Turner and His Contemporaries, Abbot Hall Art Gallery, Kendal, Cumbria, U.K.
12/1/12 – 14/4/12
The full title of this exhibition is Turner and His Contemporaries: The Hickman-Bacon Watercolour Collection and it’s draw is almost as much about the collecting abilities of Sir Hickman-Bacon as it is about the work being exhibited. Well that’s not really true but Sir Hickman-Bacon (1855 – 1945) amassed a truly extraordinary collection of British watercolours in the early part of the 20th century. It remains the largest collection still held in private hands and the most the wealthy landowner ever paid for a watercolour was £315 for a Turner. In fact most of his acquisitions were had for much less; while completed Turners were selling for £1000+, Hickman-Bacon often paid around £10 for sketches and the like.
The largest room will in fact be devoted to J. M. W. Turner, demonstrating Hickman-Bacon’s attraction to Turner’s work at the time and also perhaps the ease with which it was possible to buy cheap Turner work before the First World War.
It’s not just about Turner though and the entire exhibition is a demonstration of the best of British watercolour from that period.
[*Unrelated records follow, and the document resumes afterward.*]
Formula  Space group  Case  Method  Remark  Hole effective mass (harmonic mean over directions) [m_e]
C6H11AuCl2S3  P212121  +1% [001] uniaxial strain  BEEF-vdW  -  5.035
CuHS  Aem2  -  PBEsol+D3(BJ)  -  0.510
PbZnS2O8  P-3  same cell size and shape as BaZnS2O8  r²SCAN  -  2.382
Cu2GaAlO4  P-3m1  +0.8% biaxial strain in the (0001) plane  PBEsol  doubtful: two programs disagree under PBEsol  3.900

## Ga₄InAlP₄As₂(010) slab (Cm), 5.9 Å thin film
r2SCAN results
CBM depth below vacuum: 5.09 eV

Simulation summary

With PBEsol, we obtain for a Sr2Li2CTe(100) slab (Pmn2_1, orthorhombic) (4.1 Å film) a VBM depth below vacuum of 2.23 eV.

Calculations on the Ti-Co-Ga compound Ti2Co3Ga (P6_3/mmc, hexagonal) with LDA (remark: doubtful: it includes the strain energy of another functional's geometry) yield an enthalpy of formation of -0.45 eV atom⁻¹.

Calculations on ordered Mg0.25Zn0.75Cl2 (P1, triclinic) with SevenNet-l3i5 (machine-learned potential) yield an enthalpy of formation of -1.35 eV atom⁻¹.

John Sell Cotman, John Robert Cozens and Peter DeWint are among those whose work will be shown and perhaps above all others Tom Girtin. Girtin died when he was only 27 but was regarded by his contemporaries as the most talented of them all. Turner said of him: “Had Tom Girtin lived, I should have starved.”
Hickman-Bacon was an interesting collector in that he rarely displayed his acquisitions, even privately. Most of the time the work was kept stored away in dark places, meaning it dodged the exposure to daylight which can mar many of the great art works. It’s a fantastically preserved collection for that reason and if Kendal seems like a long way to go, it will be worth it when you get there.